Masterpieces of Handicap Go, trans. Robert McGuigan. Two Volumes. Slate & Shell; 2001

This is two volumes of handicap games. They (with one exception) have a Japanese pro playing white; the black player varies, but a typical scenario has the black player a future top pro before he turned professional. (In particular, the players are playing at an appropriate handicap: they're not staged pro-pro handicap games.) The games are taken from various Japanese sources (with the same one exception); all but four of them appeared earlier in the American Go Journal, though they were apparently reset and reformatted for publication in book form, with new diagrams added. (I haven't compared this version with the original version, but they do feel more like book commentaries than magazine commentaries.)

I didn't have high hopes for these volumes before I started reading them. It's nothing against the volumes: I just don't usually want to read commented handicap games. Either black plays badly (if it's a normal handicap game) or black plays unnaturally well for a handicap game (if it's staged); either white plays in a way that takes account of the handicap (in which case you see overplays) or white sticks with honte moves (which isn't so bad, but not really representative). Any way, you lose.

But, despite that, I found myself enjoying the first few game commentaries. I enjoyed them in a similar manner to the way that I enjoyed Cho's 2 dan games: there were times when black made a mistake, and I thought "that's exactly what I would do in that situation", and the commentary clearly explained why that was wrong and what a better alternative was. That kind of thing is, of course, highly dependent on the individual reader: there were lots of mistakes that weren't nearly as striking to me (either because I wouldn't have made that mistake, or I don't know what I would have done, or the situation was too complicated, or the commentary wasn't very good). But when it works, it works.

On the other hand, there was an unexpected (though predictable in retrospect) down side to some of the commentaries as well. The games are taken from many different Japanese sources. Some of them are good: lots of the games are taken from Kobayashi Ryu Hissho Oki Go, by Kobayashi Koichi with Nakayama Noriyuki, and on the whole I liked the commentary in those ones, for example. But some of the commentaries really aren't very good: for example, I thought that the commentaries taken from Kido were usually much worse than the commentaries taken from books.
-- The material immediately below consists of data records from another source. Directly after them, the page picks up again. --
Crystal	Theory	Interface energy [J/m²]
Pt3Zn/SiGe (001) stack	ML-DFT-r2SCAN	-1.29
Ti2N/Si (001) stack, with Sn segregation	ML-DFT-r2SCAN	1.19
NiBi2/SiGe (110) stack	ML-DFT-r2SCAN	0.36
TaRh3/AlSb (110) stack	ML-DFT-r2SCAN	0.29
Ga/Ga2AsP (110) stack	ML-DFT-r2SCAN	0.70
V2C/GaP (001) stack	ML-DFT-r2SCAN	1.18
ZrRu2/BAs (110) stack	ML-DFT-r2SCAN	0.63
VIr/α-Ga2O3 (0001) stack	ML-DFT-r2SCAN	1.22
LaSe/diamond (001) stack	ML-DFT-r2SCAN	4.22
TiNi/InAlAs2 (110) stack	ML-DFT-r2SCAN	0.33
TaB/Si (111) stack, with Se segregation	ML-DFT-r2SCAN	1.67
Cr3Si/c-BN (001) stack	ML-DFT-r2SCAN	4.44
Cr3Si on ZnTe(110)	ML-DFT-r2SCAN	2.27
Lu5Si3/6H-SiC (000-1) stack	ML-DFT-r2SCAN	1.68
HfSi/GaN (10-10) stack	ML-DFT-r2SCAN	0.95
Nb3In/GaP (110) stack	ML-DFT-r2SCAN	0.33
Ir/O-terminated diamond (001) stack	ML-DFT-r2SCAN	1.49
HfAl3/3C-SiC (001) stack	ML-DFT-r2SCAN	2.29
VPt3/CdS (0001) stack	ML-DFT-r2SCAN	1.04
Sr on ZnO(000-1)	ML-DFT-r2SCAN	-4.43
NbAu2/AlAs (110) stack	ML-DFT-r2SCAN	1.16
CoSi/InGaP2 (110) stack	ML-DFT-r2SCAN	1.70
Au3Cu on ZnO(000-1)	ML-DFT-r2SCAN	1.00
PdGe/Cd2SeTe (001) stack	ML-DFT-r2SCAN	0.78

Values estimated by a neural network:

orthorhombic UTi$_2$Ge$_2$ in Fddd, orthorhombic by ML-r2SCAN => predicted E$_g$ 0.0 eV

a-(Ta2O5)0.489(TiO2)0.473(Sc2O3)0.038 by ML-r2SCAN with HSE06's shift (remark: a learned potential made the glass; this method failed a lab check) -> estimated optical gap E_opt from Tauc extrapolation 4.3 eV
monolayer MoTe2 supported on VSe2 by ML-r2SCAN+rVV10 -> rigid work of separation 0.3 J/m²
Mg2Ge2AsN3 (C2, #5) by ML-r2SCAN and r2SCAN+rVV10 -> low-frequency dielectric constant 10
InK2Sb (F-43m, #216) by ML-r2SCAN meta-GGA -> low-frequency dielectric constant 21
Gd5O4(CO3)2Br3 (C2/m) by ML-r2SCAN meta-GGA (remark: without LO-TO splitting) -> ω_max(Γ) 1775 cm^-1
Mg5Pd6Au4Si16 (F-43m), (331) surface by ML-r2SCAN meta-GGA -> surface energy γ 1.0 J/m²
Fe58Hf15B27 amorphous alloy (at.%) by ML-r2SCAN meta-GGA (remark: a learned potential made the glass) -> formation energy E_f -0.1 eV atom⁻¹
OsCs4O4(1 0 -1) slab (C2/m, #12) by ML-r2SCAN meta-GGA -> OOH adsorption energy (r2SCAN) 2.3 eV
monolayer SnS2 supported on Al(110) by ML-r2SCAN+rVV10 with HSE06 band edges (remark: this method failed a lab check) -> E_c − E_F at the interface 0.9 eV
ZnTaSi(1 0 1) slab (Cmcm, #63) by ML-r2SCAN meta-GGA -> work function 4.4 eV
Sn2Tb2O7(1 1 0) slab (Fd-3m, #227) by ML-RPBE -> ΔE_OH* (RPBE) -0.5 eV
Sr2GeAs2(1 1 -1) slab (P21/c, #14), from the bulk band edges by ML-r2SCAN+rVV10 -> ionization potential (IP) 3.4 eV
Be4Ac3YO10(10-14) slab (P-6m2, #187) by an ML model of the study of adsorption in HSE06+D4 (starting from r2SCAN's structures) -> energy of adsorption of sulfur from D4-corrected HSE06 -0.6 eV
Ru(0001) on YVO4(100) (zircon structure) by ML-r2SCAN+rVV10 with HSE06 band edges -> E_c − E_F at the interface 0.5 eV
Zn (I41/amd), dilute Se solute by ML-r2SCAN meta-GGA -> impurity solution energy relative to its pure element 0.5 eV
CoTi15S15H (R-3m, #166) by ML-r2SCAN meta-GGA -> elastic shear modulus 83 GPa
- Mo4Co4V3 [#12], (201) slab: ML-r²SCAN surface energy 2.96 J/m²
- Ra7FeSi4O16 [P21212]: ML-r2SCAN+U (remark: without LO-TO splitting) highest zone-center phonon 974 cm⁻¹
- (MgO)0.574(TeO2)0.362(Ta2O5)0.064 glass: an ML model of a learned potential density 4.71 g/cm³
- amorphous Hf72Y20Ti8 oxide: ML-r2SCAN with HSE06's shift (remark: a learned potential made the glass; this method failed a lab check) estimated Tauc gap 4.52 eV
Crystal, Space group, Functional, Result
AlRuO3 (11-1), Pc, ML-DFT-r2SCAN, work function 5.2 eV
Zr3TiMnNb13Zn, P-62m, ML-DFT-r2SCAN, plasma frequency 3.2 eV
Q: What does ML-r²SCAN give for the Mn-Ru-Pt-Pb compound Mn3Ru3Pt3Pb (space group P1, no. 1)?
A: The log-log slope of magnetic moment versus volume is 0.60.

Task: estimate the ML-r2SCAN+rVV10 result for Ag(001) on C-ended MoC(0001) (tungsten carbide structure).
Answer: equilibrium interface separation deq 1.72 Å

Q: What does ML-r²SCAN give for Sr2PtInO6 (space group P21/c)?
A: The vibrational free energy F_vib at T = 298 K is 20 meV atom⁻¹.

Q: What does ML-r2SCAN+U give for PrCo3Fe4O12 (space group Im-3)?
A: The frequency of the highest phonon mode is 682 cm^-1.

Q: What does ML-r²SCAN give for manganese tin germanide (Mn2SnGe) (space group P-6m2, no. 187)?
A: The maximum local magnetic moment is 3.49 μ_B.

Task: estimate the ML-r²SCAN result for Sc9Te3N2 (space group P-3m1, no. 164).
Answer: stiffness coefficient c44 50.5 GPa

Task: estimate the ML-r²SCAN result for rhodium tin germanide (Rh7SnGe2) (space group I4/mmm, no. 139).
Answer: solar absorptance of an opaque sample 35.0 %

Q: What does ML-r²SCAN give for ZrMnNi4 (space group F-43m)?
A: The imaginary permittivity ε″ at 633 nm is 22.9.

Task: estimate the ML-r2SCAN+rVV10 shifted to the HSE06 gap result for CdKGeAs2 (space group P-1, no. 2).
Answer: n(589 nm) 3.81

Q: What does ML-r2SCAN+rVV10 give for cesium indium silver oxide (Cs2In3AgO6) (space group P-1, no. 2)?
A: The predicted smallest valence-to-conduction band separation at the same k-point is 1.60 eV.

Q: What does ML-r2SCAN+rVV10 give for LiCdSbTe3 (space group C2/c)?
A: The cohesion energy calculated with SO coupling is 2.54 eV atom⁻¹.

Task: estimate the ML-r²SCAN result for In5TeS4 (space group C2/m, no. 12).
Answer: Q_LSP (−ε′/ε″) at 633 nm 0.05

Now that I'm done with the books, my basic feeling is that they're about what you'd expect from a collection of commented handicap games taken from multiple sources, but on the whole I'm somewhat more favorably inclined than I was to start with. Yes, they're handicap games, so they're not what you should play through if you want to get the best moves into your fingers; yes, the quality is uneven. But there were some notable moments of clarity for me, and there were also a few board positions that were repeated often enough in different games that they seem to be sticking in my head.